Feb 22 2003
89581070
you know…
one of the reasons i love computers is that they make it okay to be indecisive. for example, i’d been writing a list of reasons i am most assuredly going to die alone, but i changed my mind about that, and so, with the touch of a button, the whole thing was gone. man, that rocks. you can’t do that in actual conversation, i mean, as much as i wish it were possible, there’s no way to say something out loud to someone and then erase it. even though that would totally kick ass.
anyway, like i said, i did come to the conclusion today that i am going to die alone. and i’m not sure what bothers me about this more… the fact that i will have an eleanor rigby-esque death, or if it’s the fact that i’m not even particularly bothered by this notion.

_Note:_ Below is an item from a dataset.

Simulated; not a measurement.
{"material": "P4mm BaTiO₃(110) on I4₁/amd NbBO₄(100)", "family": "junctions of semiconductors and insulators", "design": {"substrate": "NbBO4", "film": "BaTiO3", "fit": 1}, "method": "One abrupt interface between two stoichiometric slabs in vacuum, at 0 K, with the film strained to the substrate. Indices are on the axes of each space group's standard setting. Each crystal was relaxed beforehand in r²SCAN+rVV10 in VASP. The learned potential PET-MAD ranked its faces and endings, and with D3 chose the arrangement, and but for magnetic metals and some other magnets set the film's thinning and inner displacements and each slab's far face, which DFT holds as they are. r²SCAN+rVV10 in our DFT code (PAW, 480 eV, dipole correction) relaxed up to 6 Å on each side of the interface, and the same atoms of each slab alone, for up to three pairs of endings. The values are those of the pair with the highest work of separation less the cost of its two cuts, which is the potential's less what the bare slabs gain in DFT. Band edges are those of the unstrained bulk crystals in HSE06, plus any spin–orbit shift from r²SCAN in VASP, lined up by the atoms' potentials in each slab's middle, and followed to the interface along any field there.", "check_against_measurements": {"summary": "The valence offsets were compared with published measurements on 103 pairs, whatever face was measured, and the conduction offsets on 40, many of them derived from measured gaps. They were 0.91 and 0.93 eV off (root mean square). Half of the valence offsets were within 0.38 eV, but 19 missed by over 1 eV, and the worst by 3.9 eV. Sorted afterwards, those with a face that is said to be made neutral by a partly filled plane, or with a warning of a field, did no better than predicting no change, and those with a gap of over 6 eV were about 1.2 eV off. The work and the dipole are unchecked. About a fifth of the library was added after this comparison: most of its magnets, ordered alloys and semimetals, every crystal of over 24 atoms, and those with Pr, Nd or a noble gas.", "properties": {"valence offset": {"bar": "missed, with a mean error in a change of 0.92 eV, against a bar of 0.35 and 1.76 for predicting no change", "least_change_taken_as_resolved": "0.95 eV"}, "conduction offset": {"bar": "missed, with a mean error in a change of 0.70 eV, against a bar of 0.35 and 1.42 for predicting no change", "least_change_taken_as_resolved": "0.95 eV"}}}, "warnings": ["Nothing tests how far the two crystals would react in time, or whether this interface could be grown. Other faces, endings or oxygen contents can give very different values."], "caution": "Some of these results are doubtful; see the notes after them.", "substrate": {"formula": "NbBO4", "space_group": "I4_1/amd", 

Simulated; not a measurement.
{"material": "amorphous SiO₂/largely crystalline HfO₂ with an oxide layer of 75% Ga and 25% Nd", "family": "dipole layers between amorphous silica and largely crystalline hafnia", "design": {"dopant": "Ga", "codopant": "Nd", "share": 25}, "added_cations_1e14_per_cm2": {"Ga": 5.44, "Nd": 1.81}, "method": "Learned potentials made this structure. NEP89 quenched the two films, and PET-MAD relaxed them, and then, with every mass set to 25 u, melted the middle of the stack at 5000 K, held it at 3200 K for 4.5 ps, cooled it to 1400 K in 9 ps and then to 100 K, and relaxed it. r²SCAN in our DFT code at 500 eV (PAW, Γ point, dipole correction) then relaxed it for up to 12 steps, towards 0.12 eV/Å. Atoms tagged 0 stayed where the potentials put them, and those tagged 2 moved as one body. The undoped stacks' and crystalline oxides' values were calculated beforehand in our DFT code, with the same PAW files. A threshold shift is the vacuum step of a blank, which is the same stack with a layer of HfO₂, less this stack's. The learned potential is poor for open 4f shells, so it melted La in place of Nd, and only the DFT relaxation tells the two apart. There Nd is trivalent, with its 4f electrons held in the core, so their levels are left out of the gap.", "check_against_measurements": "This method missed its check: for six elements, differences between mean shifts were 0.32 V off, where 0.25 was allowed and predicting no change gives 0.44. That supports a large change's direction, and not its size. The other quantities are unchecked. No measured shift was compared for Ga. No measured shift was compared for Nd.", "limits": "There is no silicon channel, gate metal or fixed charge, and the layer was put at the interface by hand. The potentials have no explicit long-range electrostatics. PET-MAD's energies favour large dipoles more than r²SCAN's do, so it probably exaggerates differences between layers. The slab's free faces can set its gap. The melt's height is fixed by an assumed volume for each oxide, which the added thickness mostly repeats.", "note": "This is one small glass. Its step scatters from glass to glass by 0.6 to 1.2 V, depending on the layer, so only the mean of many is a prediction. A state's shares are as our DFT code divides it among the atoms, and another division would give other shares.", "caution": "Some of these results are doubtful; see the notes after them.", "zero_of_the_shifts": "The blank only adds HfO₂ to HfO₂, which should shift nothing, yet its vacuum step lies 0.26 ± 0.05 V from that of the stack with no layer, for an unknown cause. So the zero of these shifts is unsure by about that much, and those from the blank were mostly more negative than the measured ones. This layer's mean shift is negative from the blank and positive from the stack with no layer, so the calculation doesn't show which way it moves a threshold.", "threshold_shift_of_all_cells_V": {"mean": -0.177, "standard_error": 0.075, "cells": 128, "mean_from_the_stack_with_no_layer": 0.088}, "r2SCAN": {"vacuum_step_hafnia_less_silica_eV": -1.535, "slab_gap_eV": 4.4, "highest_filled_state_shares": {"O": 0.96, "Si": 0.02, "Hf": 0.0, "Ga": 0.02, "Nd": 0.0}, "lowest_empty_state_shares": {"O": 0.4, "Si": 0.0, "Hf": 0.6, "Ga": 0.0, "Nd": 0.0}, "threshold_shift_V": 0.118, "largest_force_left_eV_per_angstrom": 0.115, "dopants": {"Ga": {"effective_coordination_number": 4.27, "oxygen_bond_angstrom": 1.877, "share_of_its_oxygens_on_Si": 0.59, "share_of_its_oxygens_on_Hf": 0.5}, "Nd": {"effective_coordination_number": 6.13, "oxygen_bond_angstrom": 2.443, "share_of_its_oxygens_on_Si": 0.57, "share_of_its_oxygens_on_Hf": 0.71}}, "Si_O_Si_bridges": 41, "oxygens_on_one_Si": 15, "O_O_bonds": 0}, "structure_from_the_learned_potentials": {"cell_angstrom": [10.5, 10.5, 29.0], "elements": "O O O O O O Si O O O O O Si Si O O Si O O Si O O Si Si O O O Si O Si Si O O O O O Si O O O Si O O Si Si Si O Si Si Si Si Si O O Si Si O O O O O Si O O Si O O O O O O O Hf O Hf Hf O Hf Hf Hf O Hf O O O O O O O Hf Hf O Hf Hf O O O O Hf O O O Hf O O O O Hf O O O O O Hf O O O Hf Hf Hf O Hf O O O Hf Hf O O O O O O O O O O Hf Hf O O O Hf O Ga O Ga O O Nd O Ga O O O Ga O Nd O O Ga O O Ga", "tags": "11011101000011110100001111110101011001101010001011111001111110011000000121112121222212212121211121221121211211122111211112222122112212222121112211111111111111111111", "positions_angstrom": [[6.616, 4.053, 11.45], [4.722, 0.639, 13.619], [5.738, 10.232, 6.516], [4.129, 9.159, 11.976], [1.346, 4.51, 16.132], [4.479, 3.005, 12.657], [6.43, 6.566, 7.745], [2.067, 0.137, 12.862], [1.25, 0.537, 7.63], [0.655, 1.933, 5.509], [3.642, 8.702, 6.955], [6.142, 5.999, 9.266], [5.153, 4.389, 12.1], [4.921, 6.452, 10.233], [10.062, 1.318, 9.299], [4.363, 1.113, 10.9], [0.728, 7.141, 8.146], [2.269, 1.976, 9.61], [9.621, 7.134, 5.599], [8.644, 1.46, 8.484], [10.139, 5.967, 7.903], [3.02, 0.403, 5.837], [10.366, 4.849, 15.587], [9.206, 2.841, 13.676], [6.965, 9.172, 11.591], [8.88, 2.873, 12.081], [9.609, 8.622, 11.207], [4.878, 9.995, 14.888], [0.461, 9.756, 5.404], [5.604, 8.603, 12.272], [0.999, 1.764, 8.666], [4.28, 5.105, 10.916], [2.16, 6.698, 7.493], [0.906, 7.313, 9.723], [4.767, 6.275, 15.92], [4.944, 6.432, 7.03], [1.363, 0.512, 6.013], [7.793, 2.365, 9.618], [8.678, 10.285, 13.137], [7.773, 0.113, 8.258], [3.305, 0.729, 9.772], [8.379, 9.39, 6.087], [7.243, 5.917, 15.05], [7.14, 9.61, 7.144], [4.124, 10.233, 6.894], [3.674, 7.267, 7.665], [6.619, 1.546, 11.931], [10.28, 2.947, 6.494], [0.37, 7.572, 11.209], [8.436, 8.974, 12.279], [2.549, 9.494, 11.834], [7.513, 2.692, 11.199], [10.413, 6.205, 11.93], [0.056, 8.493, 7.55], [9.87, 8.713, 6.097], [5.048, 1.506, 12.303], [9.907, 4.359, 14.024], [1.641, 8.171, 12.034], [5.174, 5.293, 13.448], [1.974, 0.963, 16.017], [7.882, 2.684, 14.569], [9.252, 5.818, 6.547], [8.962, 2.128, 7.032], [5.515, 7.156, 11.56], [5.742, 5.359, 14.967], [9.746, 4.379, 5.903], [3.961, 7.389, 9.26], [6.796, 8.162, 7.808], [7.65, 5.815, 6.952], [4.055, 0.388, 8.388], [0.745, 3.134, 7.809], [2.401, 9.991, 10.292], [5.285, 6.586, 22.066], [8.728, 4.13, 19.712], [5.147, 0.201, 17.983], [8.687, 5.631, 18.296], [5.284, 2.702, 23.539], [6.996, 8.365, 19.518], [3.535, 3.998, 23.169], [1.724, 0.513, 18.15], [1.785, 2.702, 23.542], [7.036, 9.249, 23.167], [0.035, 0.219, 21.781], [7.035, 2.748, 21.585], [8.591, 10.319, 16.112], [5.287, 7.954, 23.537], [5.285, 10.394, 23.591], [3.537, 1.761, 17.918], [3.533, 2.747, 21.584], [1.995, 5.596, 18.014], [3.535, 9.248, 23.167], [7.023, 9.886, 18.084], [7.033, 3.998, 23.169], [0.098, 3.194, 19.518], [9.7, 7.4, 17.596], [3.665, 4.409, 17.766], [3.535, 0.22, 21.777], [10.32, 1.796, 14.199], [8.783, 6.584, 22.067], [0.038, 7.999, 21.581], [1.658, 9.5, 19.732], [8.669, 1.591, 19.908], [0.035, 9.246, 23.168], [1.828, 1.655, 19.908], [3.536, 5.471, 21.78], [3.343, 9.674, 17.862], [5.386, 1.545, 19.735], [1.784, 6.584, 22.065], [9.096, 4.396, 16.503], [1.959, 4.157, 19.618], [7.406, 1.99, 17.605], [8.785, 7.953, 23.538], [8.784, 10.395, 23.596], [7.063, 2.938, 19.448], [0.11, 5.024, 18.427], [5.311, 4.138, 19.726], [0.036, 2.746, 21.587], [8.845, 0.42, 18.092], [10.465, 8.305, 19.424], [3.611, 3.015, 19.494], [0.179, 9.682, 17.727], [5.286, 1.335, 22.066], [3.536, 7.997, 21.582], [1.785, 5.144, 23.592], [5.284, 5.144, 23.594], [5.33, 5.654, 18.323], [1.785, 1.334, 22.069], [8.786, 2.704, 23.542], [3.384, 9.19, 14.914], [6.981, 4.471, 17.879], [8.781, 5.144, 23.595], [7.034, 5.47, 21.779], [1.714, 6.912, 19.726], [7.038, 7.999, 21.582], [1.784, 7.953, 23.536], [7.037, 0.222, 21.779], [1.786, 10.394, 23.594], [3.351, 8.396, 19.549], [0.034, 3.998, 23.171], [3.761, 7.01, 18.112], [6.981, 7.025, 17.941], [8.778, 6.893, 19.946], [8.787, 1.336, 22.07], [0.033, 5.47, 21.781], [9.478, 6.261, 13.444], [5.012, 0.79, 15.971], [0.312, 8.101, 16.267], [8.355, 7.703, 13.353], [5.436, 6.799, 19.987], [3.48, 2.741, 15.748], [5.809, 8.871, 13.914], [7.434, 3.314, 16.228], [10.206, 6.471, 15.169], [5.164, 9.327, 19.62], [8.849, 9.453, 19.631], [3.719, 7.872, 16.338], [1.908, 7.306, 16.631], [7.438, 8.152, 15.771], [0.018, 1.815, 18.038], [5.67, 3.844, 15.634], [1.901, 10.292, 14.622], [0.351, 9.294, 14.865], [5.324, 8.972, 16.317], [9.558, 0.196, 14.638]]}, "structure_after_r2SCAN": {"cell_angstrom": [10.5, 10.5, 29.0], "elements": "O O O O O O Si O O O O O Si Si O O Si O O Si O O Si Si O O O Si O Si Si O O O O O Si O O O Si O O Si Si Si O Si Si Si Si Si O O Si Si O O O O O Si O O Si O O O O O O O Hf O Hf Hf O Hf Hf Hf O Hf O O O O O O O Hf Hf O Hf Hf O O O O Hf O O O Hf O O O O Hf O O O O O Hf O O O Hf Hf Hf O Hf O O O Hf Hf O O O O O O O O O O Hf Hf O O O Hf O Ga O Ga O O Nd O Ga O O O Ga O Nd O O Ga O O Ga", "tags": "11011101000011110100001111110101011001101010001011111001111110011000000121112121222212212121211121221121211211122111211112222122112212222121112211111111111111111111", "positions_angstrom": [[6.687, 4.075, 11.413], [4.729, 0.718, 13.537], [5.738, 10.232, 6.516], [4.202, 9.12, 11.893], [1.687, 4.531, 15.846], [4.524, 3.045, 12.598], [6.43, 6.566, 7.745], [2.166, 0.108, 12.684], [1.25, 0.537, 7.63], [0.655, 1.933, 5.509], [3.642, 8.702, 6.955], [6.142, 5.999, 9.266], [5.215, 4.413, 12.025], [4.941, 6.481, 10.22], [10.06, 1.314, 9.294], [4.391, 1.12, 10.841], [0.728, 7.141, 8.146], [2.251, 1.943, 9.635], [9.621, 7.134, 5.599], [8.644, 1.46, 8.484], [10.139, 5.967, 7.903], [3.02, 0.403, 5.837], [10.702, 4.808, 15.262], [9.534, 2.753, 13.474], [7.055, 9.237, 11.439], [9.007, 2.866, 11.931], [9.682, 8.702, 11.066], [5.087, 10.064, 14.748], [0.461, 9.756, 5.404], [5.715, 8.655, 12.143], [0.999, 1.764, 8.666], [4.298, 5.14, 10.898], [2.16, 6.698, 7.493], [0.926, 7.252, 9.719], [5.465, 6.413, 15.753], [4.944, 6.432, 7.03], [1.363, 0.512, 6.013], [7.788, 2.394, 9.564], [8.841, 10.544, 12.83], [7.773, 0.113, 8.258], [3.297, 0.705, 9.757], [8.379, 9.39, 6.087], [7.683, 5.873, 14.422], [7.14, 9.61, 7.144], [4.124, 10.233, 6.894], [3.674, 7.267, 7.665], [6.662, 1.588, 11.886], [10.28, 2.947, 6.494], [0.344, 7.554, 11.18], [8.545, 9.155, 12.129], [2.6, 9.396, 11.734], [7.59, 2.711, 11.153], [10.199, 6.251, 11.872], [0.056, 8.493, 7.55], [9.87, 8.713, 6.097], [5.088, 1.549, 12.21], [10.241, 4.232, 13.788], [1.672, 8.091, 11.988], [5.252, 5.328, 13.363], [2.326, 1.044, 15.827], [8.267, 2.527, 14.44], [9.252, 5.818, 6.547], [8.962, 2.128, 7.032], [5.643, 7.172, 11.508], [6.157, 5.372, 14.696], [9.746, 4.379, 5.903], [3.961, 7.389, 9.26], [6.796, 8.162, 7.808], [7.65, 5.815, 6.952], [4.055, 0.388, 8.388], [0.745, 3.134, 7.809], [2.455, 9.9, 10.198], [5.659, 6.564, 21.806], [9.105, 4.115, 19.472], [5.493, 0.205, 17.805], [9.09, 5.617, 18.056], [5.658, 2.68, 23.279], [7.365, 8.342, 19.27], [3.908, 3.976, 22.909], [2.054, 0.534, 17.908], [2.159, 2.68, 23.282], [7.41, 9.227, 22.907], [0.409, 0.197, 21.521], [7.408, 2.726, 21.325], [8.856, 10.219, 15.871], [5.661, 7.932, 23.277], [5.658, 10.372, 23.331], [3.93, 1.767, 17.693], [3.906, 2.725, 21.324], [2.35, 5.56, 17.702], [3.908, 9.226, 22.907], [7.367, 9.856, 17.848], [7.406, 3.976, 22.909], [0.48, 3.186, 19.27], [10.133, 7.378, 17.347], [4.051, 4.413, 17.414], [3.908, 0.198, 21.517], [10.659, 1.686, 13.938], [9.156, 6.562, 21.807], [0.412, 7.976, 21.321], [2.013, 9.504, 19.524], [9.034, 1.565, 19.661], [0.409, 9.224, 22.908], [2.184, 1.669, 19.653], [3.91, 5.449, 21.52], [3.659, 9.681, 17.643], [5.758, 1.531, 19.526], [2.158, 6.562, 21.805], [9.438, 4.42, 16.239], [2.363, 4.168, 19.334], [7.752, 1.963, 17.392], [9.159, 7.931, 23.278], [9.158, 10.373, 23.336], [7.444, 2.936, 19.212], [0.489, 4.976, 18.169], [5.679, 4.132, 19.436], [0.409, 2.724, 21.327], [9.2, 0.383, 17.863], [10.84, 8.312, 19.159], [3.993, 3.024, 19.246], [0.502, 9.744, 17.544], [5.66, 1.313, 21.806], [3.91, 7.975, 21.322], [2.158, 5.122, 23.332], [5.658, 5.122, 23.334], [5.721, 5.662, 18.027], [2.158, 1.312, 21.809], [9.16, 2.681, 23.282], [3.607, 9.254, 14.794], [7.374, 4.468, 17.64], [9.155, 5.122, 23.335], [7.407, 5.448, 21.519], [2.066, 6.912, 19.438], [7.412, 7.977, 21.322], [2.158, 7.93, 23.276], [7.411, 0.2, 21.519], [2.159, 10.371, 23.334], [3.678, 8.387, 19.303], [0.407, 3.976, 22.911], [4.118, 7.001, 17.848], [7.401, 7.029, 17.664], [9.156, 6.879, 19.692], [9.16, 1.313, 21.81], [0.406, 5.448, 21.521], [9.237, 6.293, 13.385], [5.405, 0.848, 15.79], [0.627, 7.932, 15.873], [8.564, 8.048, 13.363], [5.836, 6.769, 19.71], [3.913, 2.726, 15.544], [5.997, 8.986, 13.76], [7.832, 3.271, 16.028], [10.463, 6.423, 14.869], [5.509, 9.295, 19.373], [9.194, 9.429, 19.397], [4.023, 7.927, 16.154], [2.264, 7.256, 16.322], [7.616, 8.236, 15.607], [0.351, 1.848, 17.784], [6.118, 3.886, 15.382], [2.119, 10.38, 14.455], [0.618, 9.311, 14.68], [5.577, 9.043, 16.155], [9.766, 0.145, 14.37]]}, "notes_on_the_results": {"known_limit": "Where our DFT code holds a lanthanide's 4f shell in the core, it uses pslibrary's PAW files with an added f projector. That projector was set by agreement with VASP, so a repeat in VASP isn't wholly independent. "}, "run_times": ["melt and quench of 2 cells with the learned potential PET-MAD, 64 runs (164 atoms): 2,640 to 5,559 s each on 4 vCPUs (AMD EPYC, Intel Xeon).", "r²SCAN relaxation in our DFT code, 128 runs (164 atoms): 117 to 1,167 s each on 16 vCPUs (AMD EPYC, Intel Xeon).", "HSE06 single point in our DFT code, 4 runs (164 atoms): 481 to 775 s each on 16 vCPUs (AMD EPYC, Intel Xeon)."]}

but, while i am on the subject of my solitary life and subsequent passing, i have to say that i am reminded of a vision i once had for my life. i wanted to be the crazy old lady. i used to joke about being the crazy old lady in the housedress who stands on her porch waving a broom and yelling at the neighbor kids to stop trampling her begonias, but i really think that’s not the kind of crazy old lady i want to be. i think i’ll have to dress in black and wear lots of funky jewelry and smoke a pack a day. you know, because by the time i’m old, they will have decided that smoking is actually good for you. smoking, eating red meat, and watching lots of t.v. someday will all be considered healthy things to do. except minus the red meat part. i don’t really care about that either way, because i’m not a big fan of cow.